§ Your assignment
Keep each line of the material that includes "atomic", and leave out the rest.

┌─ Input material

Te 12.083 -7.174 3.445
Al 10.575 -4.977 3.418
Al -0.584 -2.856 3.44
Al 6.575 -10.268 3.508
Sb 1.319 -8.772 3.49
Al 3.446 -12.025 3.618
Al 10.418 -9.15 4.193
Te 5.217 -8.384 4.648
Sb -2.264 -10.94 4.9
Sb 4.917 -3.614 4.969
Te 0.09 -4.649 5.148
Al 2.762 -10.237 5.546
Te 8.998 -7.94 6.083
Sb -1.228 -8.922 6.693
Te 2.399 -7.151 6.959
Al 3.874 -5.028 7.003
Al -3.629 -8.682 7.81
Te 6.363 -5.653 7.829
Al 2.125 -7.661 9.466
Al 6.391 -7.627 9.656

One Sb vacancy (Al28Sb7Te32, charge -2, atomic moments summing to 0.3 μB), loosely relaxed in r2SCAN+rVV10:
67
Lattice="14.5217 0 0.0135 -7.1973 -7.3422 10.3636 7.1973 -7.3422 -10.3636" pbc="T T T"
Al 8.347 -7.405 -9.575
Al 12.526 -7.685 -9.418
Al 18.206 -8.683 -7.835
Te 8.25 -5.517 -7.683
Te 12.044 -7.144 -6.865
Sb 15.816 -8.932 -6.724
Al 10.402 -9.131 -6.189
Te 5.545 -7.934 -6.057
Te 14.646 -4.686 -5.171
Sb 16.804 -10.942 -4.887
Te 8.952 -7.933 -4.295
Al 4.125 -9.169 -4.178
Sb 13.185 -8.92 -3.612
Al 7.895 -10.228 -3.458
Te 2.5 -7.186 -3.441
Al 3.934 -4.942 -3.395
Al 15.047 -2.857 -3.383
Al 10.798 -8.702 -2.505
Te 6.383 -5.632 -2.537
Te 5.658 -9.821 -2.093
Te 12.946 -2.41 -1.987
Te 9.671 -10.954 -1.631
Al 13.848 -10.527 -1.593
Te 2.441 -3.608 -1.648
Al 6.606 -3.169 -1.593
Al 1.949 -7.738 -0.884
Te 1.876 -10.38 -0.793
Te 9.146 -3.009 -0.797
Al 6.167 -7.57 -0.715
Te 3.37 -14.165 -0.63
Te 10.502 -6.85 -0.616
Te 14.337 -6.379 -0.444
Te 7.447 -13.696 0.352
Te 3.967 -6.828 0.591
Te 11.324 -14.19 0.661
Al 8.312 -7.585 0.718
Te 12.682 -10.367 0.836
Al 12.561 -7.723 0.829
Te 5.423 -2.994 0.823
Te 4.926 -10.969 1.566
Al 7.966 -3.199 1.612
Al 0.721 -10.443 1.673
Te 12.123 -3.624 1.668
Te 8.864 -9.78 2.128
Te 1.636 -2.382 2.087
Al 3.74 -8.721 2.448
Te 8.139 -5.671 2.559
Te 12.104 -7.166 3.402
Al 10.599 -4.969 3.412
Al 6.625 -10.267 3.498
Sb 1.342 -8.663 3.474
Al -0.574 -2.874 3.457
Al 3.512 -12.092 3.634
Al 10.44 -9.139 4.182
Te 5.301 -8.261 4.532
Sb -2.256 -10.931 4.912
Sb 4.935 -3.634 4.983
Al 3.093 -9.976 5.235
Te 0.08 -4.672 5.169
Te 9.025 -7.927 6.072
Sb -1.242 -8.915 6.729
Te 2.436 -7.253 6.935
Al 3.908 -5.095 6.988
Al -3.648 -8.69 7.837
Te 6.396 -5.638 7.882
Al 2.111 -7.689 9.473
Al 6.349 -7.602 9.708

One Sb vacancy (Al28Sb7Te32, charge +2, atomic moments summing to 0.5 μB), loosely relaxed in r2SCAN+rVV10:
67
Lattice="14.5217 0 0.0135 -7.1973 -7.3422 10.3636 7.1973 -7.3422 -10.3636" pbc="T T T"
Al 8.383 -7.745 -9.771
Al 12.5 -7.672 -9.45
Te 7.948 -5.823 -7.999
Al 18.177 -8.692 -7.786
Te 11.883 -7.039 -6.888
Sb 15.775 -8.918 -6.71
Al 10.324 -9.128 -6.222
Te 5.512 -7.968 -6.004
Te 14.532 -4.736 -5.155
Sb 16.757 -10.963 -4.904
Te 8.876 -7.935 -4.33
Al 4.06 -9.197 -4.14
Sb 13.143 -8.913 -3.667
Al 10.974 -12.216 -3.452
Al 15.209 -2.907 -3.487
Al 7.796 -10.199 -3.431
Te 2.427 -7.202 -3.431
Al 3.928 -5.024 -3.381
Al 10.74 -8.66 -2.558
Te 6.319 -5.681 -2.423
Te 12.912 -2.535 -2.122
Te 5.578 -9.842 -2.032
Te 2.458 -3.598 -1.657
Te 9.621 -10.91 -1.612
Al 13.795 -10.474 -1.634
Al 6.577 -3.187 -1.584
Al 1.869 -7.734 -0.883
Te 1.816 -10.404 -0.817
Te 9.131 -2.993 -0.816
Te 3.338 -14.183 -0.683
Te 10.436 -6.833 -0.666
Al 6.052 -7.61 -0.6
Te 14.327 -6.304 -0.363
Te 7.363 -13.617 0.219
Te 11.292 -14.2 0.659
Al 8.279 -7.589 0.719
Te 3.81 -6.855 0.72
Te 12.63 -10.327 0.799
Al 12.486 -7.66 0.797
Te 5.409 -2.971 0.835
Te 4.935 -10.915 1.605
Al 0.623 -10.637 1.586
Al 7.964 -3.172 1.61
Te 12.117 -3.598 1.662
Te 8.893 -9.823 2.082
Te 1.631 -2.578 2.073
Te 8.21 -5.634 2.507
Al 3.766 -8.717 2.602
Al 3.109 -12.231 3.083
Te 12.149 -7.179 3.396
Al 10.633 -4.968 3.412
Al 6.711 -10.278 3.516
Al -0.604 -2.896 3.474
Sb 1.784 -9.889 3.88
Al 10.475 -9.141 4.119
Te 5.725 -7.871 4.209
Sb -2.287 -10.992 4.908
Sb 4.956 -3.591 4.891
Te 0.015 -4.68 5.222
Te 9.063 -7.94 6.04
Sb -1.208 -8.976 6.685
Al 4.922 -7.973 6.687
Te 2.442 -7.228 6.876
Al -3.589 -8.692 7.795
Te 6.3 -5.751 7.796
Al 2.047 -7.705 9.541
Al 6.26 -7.678 9.721

One Te vacancy (Al28Sb8Te31, charge +2), relaxed in r2SCAN+rVV10:
67
Lattice="14.5217 0 0.0135 -7.1973 -7.3422 10.3636 7.1973 -7.3422 -10.3636" pbc="T T T"
Al 8.305 -7.579 -9.699
Al 12.514 -7.72 -9.49
Te 8.162 -5.648 -7.861
Al 18.187 -8.695 -7.847
Al 10.587 -4.96 -6.957
Te 12.046 -7.174 -6.914
Sb 15.794 -8.91 -6.729
Al 10.361 -9.134 -6.22
Te 5.544 -7.886 -6.104
Te 14.643 -4.643 -5.243
Sb 16.753 -10.933 -4.895
Sb 9.556 -3.607 -4.892
Al 4.078 -9.139 -4.317
Te 8.908 -7.902 -4.329
Sb 13.169 -8.902 -3.666
Al 7.855 -10.177 -3.493
Te 16.929 -7.154 -3.483
Al 15.136 -2.855 -3.451
Al 3.924 -4.939 -3.402
Al 10.77 -8.711 -2.579
Te 6.359 -5.629 -2.526
Te 5.509 -9.744 -2.057
Te 12.914 -2.494 -2.07
Al 13.819 -10.509 -1.659
Te 9.593 -10.922 -1.641
Te 2.389 -3.641 -1.646
Al 6.587 -3.159 -1.602
Al 3.083 -8.301 -1.275
Te 1.835 -10.526 -0.788
Te 9.131 -3.018 -0.803
Al 6.15 -7.486 -0.663
Te 10.582 -6.797 -0.69
Te 3.322 -14.197 -0.635
Te 7.303 -13.626 0.088
Te 11.246 -14.199 0.634
Al 8.338 -7.486 0.668
Te 3.9 -6.807 0.68
Te 12.684 -10.509 0.793
Te 5.406 -3.022 0.81
Al 11.415 -8.285 1.258
Al 7.946 -3.165 1.607
Te 4.915 -10.91 1.659
Al 0.698 -10.501 1.667
Te 12.115 -3.635 1.659
Te 9.006 -9.726 2.079
Te 1.623 -2.475 2.076
Te 8.17 -5.634 2.528
Al 3.733 -8.698 2.588
Al 10.599 -4.945 3.424
Al -0.606 -2.857 3.444
Al 6.66 -10.173 3.511
Te -2.406 -7.16 3.468
Sb 1.342 -8.916 3.69
Al 10.452 -9.131 4.325
Te 5.594 -7.902 4.352
Sb -2.245 -10.95 4.91
Sb 4.95 -3.604 4.922
Te -0.117 -4.634 5.247
Te 8.994 -7.878 6.12
Al 4.149 -9.141 6.246
Sb -1.274 -8.911 6.731
Te 2.465 -7.175 6.936
Al 3.929 -4.965 6.975
Te 6.372 -5.644 7.832
Al -3.658 -8.707 7.859
Al 2.029 -7.718 9.515
Al 6.247 -7.581 9.672
Si 9.91 -1.639 11.206
Hf 6.579 -4.854 11.27
O 2.066 -4.969 11.603
O 4.487 -4.971 11.652
O 4.482 -8.209 12.246
O 2.065 -8.205 12.271
O 2.06 -1.693 12.296
O 11.106 -1.681 12.296
O 4.482 -1.609 12.268
O 8.683 -1.607 12.272
Si 3.267 -4.963 12.701
Hf 6.581 -1.586 12.678
O 6.579 -6.133 13.115
O 6.582 -3.689 13.09
O 3.263 -6.165 13.783
O 3.281 -3.742 13.756
Hf 3.302 -8.237 14.174
Si 6.58 -4.906 14.168
O 5.338 -4.792 15.191
O 7.822 -4.798 15.192

A periodic cell (BHf16O64Si16, charge -2, net moment 1 μB), relaxed in HSE06:
97
Lattice="6.5812 -6.5812 5.9708 6.5812 6.5812 5.9708 -6.5812 -6.5812 5.9708" pbc="T T T"
O -1.188 -1.613 2.66
O 1.232 -1.611 2.672
Si 0.017 -1.629 3.739
Hf 3.334 1.713 3.727
O 3.286 -2.773 4.198
O 3.33 -0.372 4.168
O 0.025 -2.835 4.826
O 0.011 -0.419 4.802
Hf -0.005 -4.915 5.253
Si 3.326 -1.559 5.261
O 2.162 1.693 5.601
O 4.572 1.69 5.64
O -4.496 -4.909 5.659
O -2.063 -4.892 5.687
O 2.041 -4.883 5.777
O 4.474 -4.879 5.783
O 2.112 -1.615 6.331
O 4.539 -1.597 6.33
Hf 0.032 -1.599 6.731
Hf 6.655 -1.627 6.725
Si 3.358 1.689 6.705
Hf 6.609 4.964 6.731
Si -3.304 -4.882 6.754
Si 3.263 -4.892 6.844
O 6.501 0.469 7.137
O 0.013 -6.127 7.157
O 6.57 -6.124 7.155
O 0.012 -3.688 7.16
O 6.521 -3.686 7.169
O 6.619 2.892 7.172
O -3.28 -6.121 7.807
O -3.242 -3.676 7.841
O 3.338 0.48 7.793
O 3.366 2.911 7.766
O 3.285 -6.123 7.881
O 3.285 -3.669 7.885
Hf -3.278 -8.251 8.222
Hf 3.314 -8.197 8.242
Si 0.025 -4.908 8.227
Si 6.572 -4.905 8.223
Hf 3.335 -1.593 8.24
Si 6.605 1.659 8.228
O -1.189 -8.205 8.627
O 7.809 -1.664 8.63
O -1.164 -1.621 8.633
O 5.392 -1.581 8.643
O 1.235 -8.239 8.653
O 1.257 -1.616 8.658
O -1.171 -4.924 9.31
O 1.242 -4.908 9.294
O 5.378 -4.922 9.328
O 7.803 -4.903 9.285
O 7.781 1.626 9.341
O 5.395 1.68 9.313
Si 0.013 -8.224 9.717
Si 0.033 -1.618 9.719
Si 6.606 -1.615 9.707
Hf 3.349 1.689 9.745
Hf 3.307 -4.892 9.831
Hf 9.852 1.743 9.911
O 3.434 -9.405 10.092
O 3.368 -2.793 10.134
O 3.237 -7 10.18
O 9.913 -2.819 10.161
O 3.339 -0.387 10.152
O 9.78 -0.391 10.16
O -0.069 -9.436 10.776
O 0.075 -7.006 10.793
O 0.007 -2.834 10.795
O 6.582 -2.826 10.772
O 0.074 -0.434 10.825
O 6.604 -0.413 10.803
Hf -0.077 -11.507 11.173
Si 3.285 -8.241 11.223
Hf 0.086 -4.907 11.219
Hf 6.625 -4.916 11.189
Si 3.323 -1.606 11.223
Si 9.88 -1.608 11.215
O 2.139 -4.703 11.582
O 4.533 -4.976 11.7
O 2.049 -8.609 12.177
O 4.519 -8.163 12.287
O 2.104 -1.596 12.287
O 4.529 -1.637 12.305
O 8.684 -1.601 12.311
O 11.107 -1.563 12.281
Hf 6.613 -1.633 12.698
Si 3.303 -5.068 12.836
O 6.9 -6.127 13.002
O 6.807 -3.685 13.008
O 2.518 -6.467 13.148
O 3.147 -3.719 13.805
Si 6.835 -4.905 14.101
Hf 3.314 -8.038 14.154
O 4.302 -5.773 14.253
B 5.295 -5.146 15.067
O 7.963 -4.811 15.251

A periodic cell (BHf16O64Si16, charge -3), relaxed in HSE06:
97
Lattice="6.5812 -6.5812 5.9708 6.5812 6.5812 5.9708 -6.5812 -6.5812 5.9708" pbc="T T T"
O -1.186 -1.61 2.668
O 1.239 -1.612 2.68
Si 0.021 -1.628 3.744
Hf 3.326 1.718 3.72
O 3.284 -2.765 4.197
O 3.333 -0.368 4.167
O 0.029 -2.833 4.829
O 0.016 -0.419 4.805
Hf 0.003 -4.914 5.251
Si 3.328 -1.554 5.262
O -4.478 -4.911 5.628
O 2.155 1.7 5.608
O 4.565 1.687 5.637
O -2.049 -4.89 5.696
O 2.043 -4.872 5.772
O 4.472 -4.836 5.783
O 2.111 -1.605 6.329
O 4.536 -1.587 6.336
Si -3.311 -4.882 6.743
Hf 0.033 -1.591 6.74
Hf 6.666 -1.646 6.727
Si 3.355 1.696 6.707
Hf 6.625 4.977 6.737
Si 3.261 -4.878 6.839
O 6.48 0.472 7.137
O 0.023 -6.127 7.16
O 6.552 -6.124 7.162
O 0.017 -3.686 7.162
O 6.512 -3.626 7.248
O 6.617 2.892 7.177
O -3.286 -6.126 7.799
O -3.243 -3.682 7.841
O 3.334 0.487 7.796
O 3.387 2.925 7.756
O 3.288 -6.115 7.871
O 3.278 -3.66 7.888
Hf -3.267 -8.257 8.225
Hf 3.321 -8.194 8.239
Si 0.024 -4.907 8.228
Si 6.567 -4.897 8.211
Hf 3.338 -1.583 8.242
Si 6.598 1.656 8.231
O -1.181 -8.194 8.633
O -1.165 -1.639 8.644
O 7.815 -1.636 8.637
O 1.238 -8.242 8.655
O 1.255 -1.614 8.651
O 5.384 -1.551 8.664
O -1.177 -4.932 9.303
O 1.244 -4.908 9.291
O 5.376 -4.93 9.336
O 7.798 -4.918 9.288
O 7.781 1.617 9.336
O 5.391 1.684 9.321
Si 0.019 -8.222 9.728
Si 0.038 -1.614 9.727
Si 6.611 -1.605 9.708
Hf 3.308 -4.887 9.831
Hf 3.334 1.695 9.758
Hf 9.891 1.742 9.898
O 3.448 -9.395 10.089
O 3.374 -2.789 10.135
O 3.233 -6.997 10.178
O 9.912 -2.825 10.168
O 3.33 -0.388 10.159
O 9.747 -0.397 10.166
O -0.055 -9.409 10.808
O 0.085 -6.989 10.786
O -0.004 -2.856 10.78
O 6.594 -2.823 10.768
O 6.609 -0.412 10.815
O 0.192 -0.498 10.887
Hf -0.172 -11.559 10.981
Si 3.29 -8.237 11.225
Hf 0.083 -4.905 11.224
Hf 6.622 -4.913 11.19
Si 3.329 -1.608 11.23
Si 9.88 -1.61 11.216
O 2.14 -4.681 11.579
O 4.526 -4.98 11.692
O 2.068 -8.622 12.185
O 4.528 -8.15 12.283
O 2.13 -1.634 12.315
O 4.543 -1.634 12.302
O 8.688 -1.61 12.319
O 11.113 -1.549 12.274
Hf 6.618 -1.639 12.703
Si 3.301 -5.079 12.834
O 6.876 -6.116 12.994
O 6.754 -3.689 13.011
O 2.481 -6.469 13.102
O 3.17 -3.736 13.816
Si 6.776 -4.909 14.125
Hf 3.315 -8 14.152
O 4.271 -5.856 14.212
B 5.292 -5.313 15.106
O 7.977 -4.753 15.2

A periodic cell (BHf16O64Si16, charge +3), relaxed in DD-RSH-CAM:
97
Lattice="6.5812 -6.5812 5.9708 6.5812 6.5812 5.9708 -6.5812 -6.5812 5.9708" pbc="T T T"
B 1.472 0.172 2.237
O -1.111 -1.638 2.596
O 1.309 -1.18 2.76
Si -0.024 -1.566 3.767
Hf 3.4 1.707 3.843
O 3.297 -2.837 4.132
O 3.393 -0.412 4.12
O 0.088 -2.821 4.746
O -0.086 -0.394 4.847
Hf 0.006 -4.942 5.224
Si 3.313 -1.615 5.212
O -4.544 -4.852 5.598
O 2.105 -4.944 5.633
O 2.085 1.649 5.616
O -2.116 -5.026 5.699
O 4.539 -4.988 5.681
O 4.505 1.687 5.666
O 2.091 -1.6 6.27
O 4.507 -1.64 6.297
Hf 6.518 4.825 6.602
Si -3.372 -4.914 6.678
Si 3.299 -4.942 6.723
Hf 0.012 -1.648 6.731
Hf 6.577 -1.607 6.716
Si 3.272 1.653 6.729
O 0.016 -6.14 7.122
O -0.006 -3.732 7.105
O 6.538 -3.733 7.1
O 6.567 0.455 7.131
O 6.623 2.86 7.161
O 6.891 -6.19 7.305
O -3.757 -6.247 7.685
O 3.315 -6.14 7.809
O -3.299 -3.827 7.849
O 3.29 -3.732 7.79
O 3.284 0.449 7.799
O 3.282 2.858 7.793
Hf -3.142 -8.377 8.208
Hf 3.298 -8.227 8.226
Si 0.006 -4.93 8.187
Si 6.479 -4.835 8.208
Hf 3.291 -1.648 8.207
Si 6.575 1.638 8.228
O -1.16 -8.203 8.606
O 1.234 -8.212 8.62
O 7.784 -1.671 8.606
O -1.214 -1.638 8.623
O 1.196 -1.641 8.617
O 5.376 -1.645 8.626
O 7.834 -5.247 9.111
O -1.215 -4.98 9.254
O 1.189 -4.923 9.285
O 5.377 -4.894 9.316
O 5.376 1.65 9.31
O 7.783 1.628 9.294
Si 0.041 -8.2 9.696
Hf 3.25 -4.933 9.699
Si 6.586 -1.655 9.692
Si -0.009 -1.628 9.686
Hf 3.291 1.633 9.686
Hf 9.847 1.606 9.725
O 3.337 -9.439 10.106
O 3.323 -7.03 10.124
O 3.285 -2.862 10.119
O 9.862 -2.846 10.13
O 3.244 -0.448 10.145
O 9.864 -0.446 10.108
O -0.043 -2.861 10.75
O 6.631 -2.895 10.735
O -0.004 -9.41 10.755
O 0.019 -7.006 10.776
O 6.588 -0.461 10.782
O -0.006 -0.441 10.8
Hf -0.009 -11.451 11.085
Si 3.306 -8.244 11.193
Hf 0.024 -4.96 11.193
Si 3.259 -1.668 11.204
Si 9.856 -1.63 11.193
Hf 6.513 -4.928 11.303
O 2.069 -4.956 11.611
O 4.471 -4.934 11.631
O 2.093 -8.26 12.263
O 4.502 -8.274 12.28
O 2.056 -1.749 12.296
O 4.481 -1.653 12.284
O 8.672 -1.639 12.278
O 11.071 -1.637 12.256
Si 3.263 -4.979 12.692
Hf 6.62 -1.622 12.663
O 6.56 -6.126 13.119
O 6.552 -3.716 13.102
O 3.274 -6.171 13.767
O 3.266 -3.777 13.781
Hf 3.29 -8.236 14.16
Si 6.562 -4.918 14.178
O 7.769 -4.916 15.238
O 5.361 -4.908 15.255

A periodic cell (BHf16O64Si16, charge +2, net moment 1 μB), relaxed in DD-RSH-CAM:
97
Lattice="6.5812 -6.5812 5.9708 6.5812 6.5812 5.9708 -6.5812 -6.5812 5.9708" pbc="T T T"
B 1.38 0.048 2.071
O -1.143 -1.627 2.594
O 1.265 -1.3 2.622
Si -0.024 -1.545 3.733
Hf 3.302 1.73 3.852
O 3.297 -2.834 4.122
O 3.33 -0.415 4.103
O 0.079 -2.792 4.731
O -0.003 -0.364 4.804
Hf 0.009 -4.911 5.219
Si 3.309 -1.611 5.202
O 2.106 -4.921 5.627
O -4.53 -4.848 5.576
O -2.119 -5.025 5.702
O 4.527 -4.978 5.655
O 2.109 1.651 5.689
O 4.514 1.675 5.658
O 2.102 -1.605 6.275
O 4.513 -1.639 6.279
Hf 6.509 4.81 6.57
Si -3.38 -4.912 6.677
Si 3.305 -4.935 6.714
Hf 0.016 -1.614 6.705
Hf 6.587 -1.648 6.728
Si 3.317 1.653 6.753
O 6.859 -6.214 7.149
O 0.014 -6.121 7.119
O 6.596 -3.779 7.114
O -0.011 -3.712 7.102
O 6.579 0.438 7.133
W 3.162 5.481 9.499
W 6.324 5.473 9.499
W 9.482 5.468 9.5
W 12.641 5.468 9.5
W -4.738 8.208 9.5
W -1.581 8.213 9.5
W 1.58 8.212 9.5
W 4.739 8.207 9.5
W 7.899 8.201 9.5
W 11.061 8.201 9.5
W -6.318 10.95 9.5
W -3.162 10.944 9.5
W -0.004 10.945 9.5
W 3.155 10.94 9.5
W 6.311 10.935 9.5
W 9.476 10.927 9.5
W 7.882 13.619 9.501
W 11.05 13.635 9.5
W -4.749 13.685 9.5
W -1.582 13.681 9.5
W 1.574 13.677 9.5
W 4.731 13.669 9.501
W -3.164 16.411 9.5
W 3.158 16.41 9.501
W 6.308 16.393 9.501
S -7.988 15.555 10.981
S 3.176 1.84 11.059
S 6.327 1.824 11.057
S 9.482 1.822 11.058
S 12.642 1.821 11.058
S 15.806 1.817 11.054
S 0.02 1.856 11.053
S -1.575 4.571 11.06
S 1.585 4.584 11.066
S 4.746 4.567 11.058
S 7.903 4.558 11.058
S 11.062 4.556 11.058
S 14.221 4.556 11.057
S -3.159 7.299 11.058
S 0 7.305 11.058
S 3.161 7.301 11.059
S 6.32 7.294 11.058
S 9.481 7.291 11.058
S 12.64 7.291 11.058
S -4.741 10.034 11.058
S -1.583 10.035 11.059
S 1.576 10.033 11.059
S 4.734 10.026 11.059
S 7.894 10.02 11.059
S 11.061 10.023 11.057
S 6.3 12.749 11.067
S 9.472 12.743 11.06
S -6.32 12.773 11.069
S -3.164 12.77 11.055
S -0.005 12.767 11.059
S 3.151 12.762 11.059
S -4.744 15.502 11.069
S -1.583 15.503 11.058
S 1.577 15.5 11.058
S 4.731 15.493 11.061
S 7.882 15.471 11.052

A slab (OsS72W35, charge -1, net moment 1 μB), relaxed in r2SCAN+rVV10:
108
Lattice="19.0199 0 0 -9.5099 16.4717 0 0 0 19" pbc="T T F"
S 6.367 1.835 7.939
S 9.521 1.83 7.938
S 12.683 1.826 7.938
S 15.856 1.813 7.943
S 3.228 1.864 7.929
S -1.569 4.565 7.923
S 1.588 4.569 7.92
S 4.771 4.597 7.938
S 7.938 4.582 7.938
S 11.105 4.577 7.939
S 14.275 4.571 7.942
S -3.168 7.314 7.94
S -0.002 7.311 7.943
S 3.166 7.315 7.938
S 6.344 7.328 7.938
S 9.516 7.328 7.939
S 12.684 7.324 7.939
S -4.76 10.073 7.939
S -1.592 10.062 7.937
S 1.573 10.057 7.937
S 4.74 10.055 7.937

└─

§ Answer space
One Sb vacancy (Al28Sb7Te32, charge -2, atomic moments summing to 0.3 μB), loosely relaxed in r2SCAN+rVV10:
One Sb vacancy (Al28Sb7Te32, charge +2, atomic moments summing to 0.5 μB), loosely relaxed in r2SCAN+rVV10:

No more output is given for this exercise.